I started at Boeing in 1943, when I was 16 years old, in Wichita, Kan. I took a three-week basic training class and was paid 50 cents an hour. Because I completed the course with a high mark I was offered a final assembly class, also three weeks. I was now a "skilled" mechanic. What's the difference, you may ask? Well, I would start at 65 cents an hour! I worked 10 hours a day, seven days a week.
My new manager took me into the factory and out through the hangar doors, then pointed to a row of B-29s on the flight line. I was a cable rigger, and he told me to go out to the last plane in the line, rig it and work my way back into the factory. I started on the last airplane when it was summer, and by the time I got into the factory, it was getting cold out.
The plant rang a liberty bell at 6 a.m., noon, 6 p.m. and midnight.
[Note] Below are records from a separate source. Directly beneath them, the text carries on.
DFT results

Q: What does HSE give for triclinic CaGd4O7 (space group P-1)?
A: The volume is 15 Å³ per atom.

Task: estimate the r2SCAN+U result for hexagonal Tl3MnO4 (space group P6_3).
Answer: largest atomic moment 1.56 μB, magnetisation 0.14 T and lead of parallel spins over the best other order 1 meV per magnetic atom

Q: What does r2SCAN+rVV10 give for rhombohedral ZrNI (zirconium nitride iodide) (space group R-3m)?
A: The density is 6.08 g/cm³, the energy above competing phases is 16 meV/atom and the cohesive energy is 5.70 eV/atom.
In the lab, ZrNI (FeOCl type, Pmmn) shows a density of 5.31 g/cm³ (X-ray density, X-ray powder diffraction).

Q: What does r2SCAN, against HSE06's band edges give for In substituting for Ti (InTi) in hexagonal Zn2Ti3O8 (space group P6_3mc)?
A: The defect's acceptor level, above the valence-band top is 0.79 eV and the defect's deepest level, from the nearer band edge is 0.79 eV.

That was to tell everyone another B-29 had rolled out -- four planes a day! Now you know why it took me so long to work my way inside.
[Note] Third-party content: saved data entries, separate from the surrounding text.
First-principles data

We ran r2SCAN on an In atom (bonded to 6 O; 3.49 Å from the defect) at an O vacancy (charge 0; the missing O was bonded to 2 In and 2 Zn; nearest metals In at 1.5 Å, Zn at 1.9 Å, In at 2.6 Å, Zn at 3.0 Å and Zn at 3.0 Å) in amorphous In-Zn oxide (In:Zn = 1:2) (remark: not checked against measurements; a learned potential made the glass; with the core hole its sign may differ) and found that its initial-state In 1s binding-energy shift (relative to its element's mean in the defect-free film) is -0.08 eV and its initial-state In 1s binding-energy shift (relative to the same atom without the defect) is -0.34 eV.
When the aqueous cleavage of the B-O bond of [BF3-OH]⁻ by HF (3 further explicit waters, etchant at 1 mol/L, direct path with no adduct) is calculated with ωB97M-V/SMD//B3LYP-D4 (remark: this method missed its lab check), the gas-phase electronic part of the Gibbs energy barrier at 25 °C is 67.0 kJ/mol, the continuum solvation part of the Gibbs energy barrier at 25 °C is 12.5 kJ/mol, the zero-point part of the Gibbs energy barrier at 25 °C is -4.6 kJ/mol, the thermal enthalpy part of the Gibbs energy barrier at 25 °C is 11.2 kJ/mol and the entropic (-TΔS) part of the Gibbs energy barrier at 25 °C is 20.6 kJ/mol.
We ran ωB97M-V/SMD//B3LYP-D4 on aqueous-phase scission of the germanium–silicon bond in GeHF2-SiH3 (a molecular model for SiGe) by the OH⁻ ion (associative pathway, 3 additional explicit waters, etchant concentration 1 mol/L) (remark: this method missed its lab check; no saddle was found, so a constrained structure stands in for it; in ωB97M-V/SMD it lies below a neighboring minimum, so is no barrier from that side) and found that its Gibbs energy of the first transition state relative to the separated reactants (Ge-O forms, 25 °C) is 30.6 kJ/mol.
We ran HSE06 on the (O_C + O_i) complex in 4H-silicon carbide (4H polytype, charge +1, spin 1/2, on the hexagonal site of C, about Cs symmetry, nucleus: O with 3 Si at 1.75 to 1.80 Å, part of the defect, 2.75 Å from the atom with the most spin) (remark: this charge is never the stable one) and found that its isotropic ¹⁷O hyperfine coupling a is -112 MHz, its axial ¹⁷O hyperfine coupling b (A∥ = a + 2b) is -6.77 MHz, its quadrupole coupling eQVzz/h of ¹⁷O is 6.98 MHz, its field-gradient asymmetry η is 0.12, its net spin on the atom (in its Voronoi cell) is 0.087 electrons and its net s spin on the atom (in its PAW sphere) is 0.012 electrons.
When the band of the Hf-Cl stretch of Cl bonded to Hf (one mode per cell) at the reacting site after the step HfCl4 → HfCl3* + Cl* on clean monoclinic HfO2(-111) surface (A_cell = 1.3 nm²) is calculated with rev-vdW-DF2 (remark: not checked against measurements; the product may have lower forms), the infrared intensity (per cell, field normal to the surface) is 30 km/mol.
We ran PBEsol on r2SCAN geometries on one impact of a neutral 25 eV Ar atom on clean Si(100)-p(2×2) (buckled dimers) + 10.2 Cl/nm² (incident along the normal, aimed at a point 0.1 Å from the highest Si atom, on a line that passes 1.85 Å from Cl 1.0 Å above the top and 0.10 Å from Si at the top, slab at 0 K) (remark: not checked against measurements; one trajectory, not a mean) and found that its lasting energy change (of the relaxed slab and whatever left it, at rest, over the untouched slab and the free projectile) is 1.53 eV.
We ran scalar-relativistic r2SCAN on a neutral Na atom interacting with a neutral Se atom in vacuum (lowest-lying state found, taken as positive with the positive pole at Se) and found that its dipole moment (1.8 Å apart) is -6.21 D, its dipole moment (2 Å apart) is -6.80 D and its dipole moment (2.2 Å apart) is -7.18 D.
We ran r2SCAN on an O atom (bonded to 3 In; to 2 In and 2 Zn without the defect; 2.15 Å from the defect) at an O vacancy (charge +2; the missing O was bonded to 2 In and 1 Zn; nearest metals In at 2.0 Å, In at 2.1 Å, Zn at 2.8 Å, Zn at 3.3 Å and Zn at 3.5 Å) in non-crystalline In-Zn oxide of metal composition In:Zn = 1:1 (remark: not checked against measurements; a learned potential made the glass; without the cell's charged background, about 0.2 eV higher per unit of positive charge; with the core hole its sign may differ) and found that its initial-state O 1s binding-energy shift (relative to its element's mean in the defect-free film) is 0.01 eV and its initial-state O 1s binding-energy shift (relative to the same atom without the defect) is 0.24 eV.
When the Σ3 [1-10] asymmetric tilt grain boundary joining the (55-1) and (117) planes in rocksalt HfN is calculated with r2SCAN (remark: not checked against measurements; the cut leaves faces that lie above the crystal's plain ones), the work of separation is 3.71 J/m².
We ran LAK on r2SCAN geometries on a Zn atom (neighbours O at 1.86, 1.87, 2.13 and 2.16 Å; nearest metal In at 2.87 Å; 2.88 Å from the defect) at an O vacancy holding two H (charge +1; as two H on metals; the missing O was bonded to 1 Ga and 2 Zn; nearest metals Zn at 1.7 Å, Zn at 2.6 Å, Ga at 3.5 Å, Zn at 3.5 Å and Zn at 3.5 Å) in amorphous-phase InGaZnO4 (remark: a learned potential made the glass; the isotropic part lacks core polarization; this form is never the stable one in HSE06) and found that its isotropic ⁶⁷Zn hyperfine coupling is -5.3 MHz, its principal ⁶⁷Zn hyperfine value (smallest in size) is -4.5 MHz, its principal ⁶⁷Zn hyperfine value (middle in size) is -5.0 MHz and its principal ⁶⁷Zn hyperfine value (largest in size) is -6.5 MHz.
When tungsten at the coincidence-site-lattice interface between ruthenium (0001) and titanium (0001) (substituting on the most compressed Ru site, one solute atom per 1.01 nm², matched at 16:13 surface cells, rotated by 13.9°, Ti strained by 2.2% and 2.2%) is calculated with r2SCAN (remark: not checked against measurements; an idealized interface, with no sites tried inside the Ti), the segregation energy from a substitutional site in bulk Ru (negative if bound) is 0.05 eV.
We ran r2SCAN+rVV10 on polar orthorhombic (Pca21) HfO2 with Y on 6.25% of the cation sites and compensating vacancies on 1.56% of the O sites ((001) film at +2% biaxial strain, one quasi-random Hf30Y2O63 cell) (remark: not checked against measurements) and found that its mean static permittivity (at fixed strain) is 23.3, its static permittivity normal to the film (at fixed strain) is 24.0, its mean optical permittivity is 4.65, its static permittivity along the long axis a (at fixed strain) is 20.0, its static permittivity along b (at fixed strain) is 25.9 and its static permittivity along the polar axis c (at fixed strain) is 24.0.
We ran r2SCAN+rVV10 on rescaled rev-vdW-DF2 geometries on Si-terminated MnP-type RhSi(011) with one Si atom replaced by Ga at a depth of 2.6 Å (lattice constants ordered b < a < c) (remark: the same calculation in rev-vdW-DF2 missed its lab check on pure metals) and found that its substitution energy (Ga taken from gaseous GaH3 minus 3/2 H2, Si returned to solid Si) is -0.84 eV and its segregation energy (from the like site 4.2 Å deep, negative if this site is favored) is 0.00 eV.
When Co on Si's site in TaSi2 (P6222) (rich limits set by the pure elements or spontaneous vacancies, ignoring other compounds) is calculated with RPBE on r2SCAN geometries (remark: not checked against measurements), the solution energy (Ta-rich, Co from bulk Co) is 0.14 eV and the solution energy (Si-rich, Co from bulk Co) is 0.81 eV.
We ran ωB97M-V without VV10//ωB97X-D3(BJ) on gaseous MoO2F2 (name: difluorodioxomolybdenum) (remark: not checked against measurements) and found that its mean static electronic polarizability is 6.16 Å³.
When the reaction Ta(NtBu)(NMe2)3 → Ta(NtBu)(NMe2)2* + NMe2* (Ta(NtBu)(NMe2)3 = (tert-butylimido)tris(dimethylamido)tantalum) on bare W(110) surface (slab cell with a surface area of 1.13 nm²) is calculated with optB88-vdW//r2SCAN+rVV10 (remark: r2SCAN+rVV10 missed its lab check on barriers), the activation barrier (from the adsorbed state) is 0.29 eV and the transition-state energy (relative to the separated reactants) is -3.71 eV.
When a neutral N atom interacting with a neutral Nb atom in vacuum (state: lowest found, ratio: interaction energy / unscreened nuclear repulsion energy) is calculated with scalar-relativistic r2SCAN (remark: not checked against measurements), the screening function (1 Å apart) is 0.00794, the screening function (1.1 Å apart) is 0.00422, the screening function (1.2 Å apart) is 0.00169, the screening function (1.3 Å apart) is -2.24e-05, the screening function (1.4 Å apart) is -0.00117 and the screening function (1.5 Å apart) is -0.00188.
We ran ωB97M-V/SMD//B3LYP-D4 on aqueous-phase scission of the silicon–oxygen bond in Si(OSiH3)F2-OSiH3 (a molecular model for SiO2) by the H2PO4⁻ ion (explicit solvation by 3 further H2O, 1 mol/L etchant, second pathway other than the lowest identified, proceeding associatively) (remark: this method missed its lab check) and found that its Gibbs energy barrier at 25 °C (largest rise from the reactants or any minimum reached first) is 44.6 kJ/mol.
We ran rev-vdW-DF2 on a parallel bilayer of CdI2-type ZnCl2 on H-MoTe2 in AbA CaB stacking (bottom-up stacking notation, uppercase anions, strained into a commensurate 1×1 cell) (remark: not checked against measurements) and found that its valence band maximum relative to the vacuum above is -4.950 eV and its conduction band minimum relative to the vacuum above is -3.831 eV.
When butanethiol adsorbed on OH/H2O-terminated GaN(0001), with OH on 3/4 and H2O on 1/4 of the topmost Ga atoms (slab cell with a surface area of 1.05 nm²) is calculated with transition-state theory on r2SCAN+rVV10 (remark: not checked against measurements; the polar slab has an unscreened field; the slab has a lower form), the Arrhenius activation energy of molecular desorption (250 °C) is 0.55 eV, the log10 of the prefactor of molecular desorption in s⁻¹ (250 °C) is 17.3, the log10 of the rate constant of molecular desorption in s⁻¹ (150 °C) is 10.8, the log10 of the rate constant of molecular desorption in s⁻¹ (250 °C) is 12.1 and the log10 of the rate constant of molecular desorption in s⁻¹ (350 °C) is 12.9.
We ran optB88-vdW//rev-vdW-DF2 on CH3CH2CH2(ads) → CH3CH2CH(ads) + H(ads) on Si-terminated C54-phase TiSi2(111) (remark: not checked against measurements) and found that its reaction energy (each species adsorbed separately) is 0.36 eV.
When S substituting for Ru at the Σ3 (112)[1-10] symmetric tilt grain boundary in CsCl-type RuAl (solute concentration per unit boundary area: 4.59 nm⁻²) is calculated with r2SCAN + Landauer transport (remark: this method missed its lab check on pure metals' clean boundaries; the solute changed the boundary's structure; may not be converged), the specific resistance added to the clean boundary's is 1.43 fΩ m², the specific resistance is 2.08 fΩ m², the mean electron reflection probability is 74.0 % and the Landauer conductance per area is 0.3551 ×10¹⁵ S/m².
We ran PBEsol on a rutile TiO2/ZrO2 (100) superlattice (layers 1 and 3 cation planes thick, unstressed P2 cell, in the ideal rutile frame) (remark: the same calculation in r2SCAN+rVV10 missed its lab check; the cell is polar, so this may be a frozen ferroelectric's response; undoped rutile TiO2 comes out much too soft) and found that its soft-mode frequency along a is 182 cm-1, its soft-mode frequency along b is 151 cm-1, its soft-mode frequency along c is 161 cm-1, its soft-mode share of the ionic permittivity along a is 0.25, its soft-mode share of the ionic permittivity along b is 0.17 and its soft-mode share of the ionic permittivity along c is 0.10.
When the gas-phase reaction SiHMe(OEt)2 → SiH2Me(OEt) + MeCHO is calculated with ωB97M(2)//PBE0-D3(BJ) (remark: not checked against measurements), the activation enthalpy at 298 K (one step) is 279.6 kJ/mol.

I worked at Boeing until I turned 18 and was drafted into the Army during World War II. I arrived in Europe as an armorer at the end of the war. I served in Germany for a month and for a year in France, then my service was up. So Boeing rehired me in 1947, and I was still in Wichita. I started on the B-47 bomber, then transferred to the B-52 program as a wire shop manager. At the time we had 300 workers and 28 managers, with 30,000 people total in Wichita. I worked on the last 30 B-52G models, and when the program ended I was walking 20 people out of the factory every two weeks. Five years later, we were down to 28 people and one manager -- me -- and only 9,000 people at the site.
I found a new position in 1970 on the Apollo space program. So I transferred to become a manager on the Saturn V first-stage rocket engine program. Each engine generated 1.5 million pounds of thrust for a total of 7.5 million pounds. I worked on the Apollo 11 program until it ended. My last year there I was awarded "Employee of the Year" and an all-expenses paid trip with my family to see the only night launch of a Saturn V on the Apollo 17 mission. I met all the astronauts and their families.
After Apollo ended I had to find a new home in 1974, and went to Materiel in Seattle. I traveled a lot taking care of suppliers like Northrop Corp., which built the side panels for the 747, and Rohr Industries, which built cowlings and thrust reversers. After 747 production slowed down I went to Renton, Wash., on the 737 mock-up program. I followed mock-up back to the Everett, Wash., site, where I worked in 747 mock-up and on the 767 as it was started. I was a lead in the 747 and 767 mock-up electrical shop. When the 777 program started I worked on all three full-size mock-ups along with the 747-300/-400 and 767 Freighter.
After the mock-up was disbanded I moved into special projects and I was still working away until I retired at age 88. I'll never forget all the great memories I made here.